IEEE Trans Image Process. 2022:31:1761-1773. doi: 10.1109/TIP.2022.3146625. Epub 2022 Feb 8.

Abstract

Deep convolutional neural network based video super-resolution (SR) models have achieved significant progress in recent years. Existing deep video SR methods usually impose optical flow to wrap the neighboring frames for temporal alignment. However, accurate estimation of optical flow is quite difficult, which tends to produce artifacts in the super-resolved results. To address this problem, we propose a novel end-to-end deep convolutional network that dynamically generates the spatially adaptive filters for the alignment, which are constituted by the local spatio-temporal channels of each pixel. Our method avoids generating explicit motion compensation and utilizes spatio-temporal adaptive filters to achieve the operation of alignment, which effectively fuses the multi-frame information and improves the temporal consistency of the video.

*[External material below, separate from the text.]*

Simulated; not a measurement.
{"formula": "SiH2S", "space_group": "Pmmn", "property": "refractive index and optical absorption", "method": {"name": "r²SCAN+rVV10 by independent particles, moved to HSE06's gap, without excitons, local fields, phonons or spin–orbit coupling", "program": "dft", "known_error": "In our tests on 54 crystals with direct gaps over 1.2 eV, it missed the refractive index measured below the gap by 3% on average, while Abbe numbers were about a quarter too high, and absorption near the edge was often only half the measured."}, "notes": ["Local fields would lower the index and the absorption most for light polarised perpendicular to its chains.", "Coordinates of k are in the reciprocal axes of the conventional cell.", "The remaining notes are on the crystal's structure and ground state.", "The gap in r²SCAN+rVV10 is typically 20 to 30% too narrow, by our tests."], "structure": {"origin_choice": 2, "cell": {"a": 3.315, "b": 8.171, "c": 4.704}, "sites": [["Si", "2a", 0.25, 0.25, 0.113], ["H", "4e", 0.25, 0.1019, 0.932], ["S", "2b", 0.25, 0.75, 0.5991]], "relaxed_in": "r²SCAN+rVV10", "starting_structure": "a calculated one from the Alexandria database"}, "values": {"refractive_index_at_long_wavelengths": 1.89, "electronic_permittivity": 3.57, "refractive_index_at_589_nm": 1.93, "refractive_index_at_589_nm_by_polarisation": {"along a": 2.09, "along b": 1.76, "along c": 1.93}, "birefringence_at_long_wavelengths": 0.306, "birefringence_at_589_nm": 0.334, "abbe_number": 31, "onset_of_direct_absorption_at_1_per_μm_eV": 5.17, "onset_above_band_gap_eV": 0.83, "onset_of_direct_absorption_at_10_per_μm_eV": 6.6, "direct_absorption_at_589_nm_per_μm": 0, "efficiency_of_an_ideal_solar_cell_0.5_μm_thick_by_direct_absorption_percent": 0.0}, "ground_state": {"method": "r²SCAN+rVV10", "program": "dft", "energy_above_hull_meV_per_atom": 17, "magnetic_order": "none"}, "notes_on_the_results": {"notes": ["Every transition is moved up by 0.77 eV, which makes the least direct gap 4.72 eV, as in HSE06. The band gap in HSE06 is 4.34 eV, and without phonons nothing is absorbed between the two.", "The transition across r²SCAN+rVV10's least direct gap, at a point near k = (0.4, 0, 0), is weak: its Kane energy 2|p|²/m is 0.10 eV, as a mean over polarisations (0.00 along a, 0.29 along b and 0.00 along c). The first transition at that point whose mean Kane energy is 1 eV or more lies 1.95 eV higher.", "Direct absorption that is under 1 per μm, but can still matter in a thick piece, begins at the least direct gap of 4.72 eV.", "Some polarisation reaches 1 per μm at 4.93 eV, and at 6.00 eV all of them do, a spread of 1.07 eV. By axis, it is first reached at 6.00 eV along a, 4.93 eV along b and 5.61 eV along c.", "Up to 12 eV, the mean ε₂, smoothed by 0.1 eV, has peaks of 8.5 at 7.0 eV and 8.4 at 7.7 eV.", "The onsets share the error of HSE06's gap. In our tests on crystals other than halides to which it gave 4 to 6 eV, HSE06 missed 14 measured band gaps by 0.4 eV on average, nearly always too narrow, and 28 edges of absorption by as much, either way."]}, "run_times": {"this_property": ["HSE06 single point with band energies (8 atoms, 48 k-points, bands at 2 k-points): 17 s on 16 vCPUs (Intel Xeon).", "r²SCAN+rVV10 single point with independent-particle optics (8 atoms, 126 k-points, 63-point k-mesh for the optics, 39 bands, k·p interpolation between the k-points): 24 s on 4 vCPUs (Intel Xeon).", "r²SCAN+rVV10 single point with independent-particle optics (8 atoms, 126 k-points, 1 k-point for the optics, 16 empty bands): 11 s on 4 vCPUs (Intel Xeon).", "Together these used 6.9 vCPU-minutes."]}}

Capitalizing on the proposed adaptive filter, we develop a reconstruction network and take the aligned frames as input to restore the high-resolution frames. In addition, we employ residual modules embedded with channel attention as the basic unit to extract more informative features for video SR. Both quantitative and qualitative evaluation results on three public video datasets demonstrate that the proposed method performs favorably against state-of-the-art super-resolution methods in terms of clearness and texture details.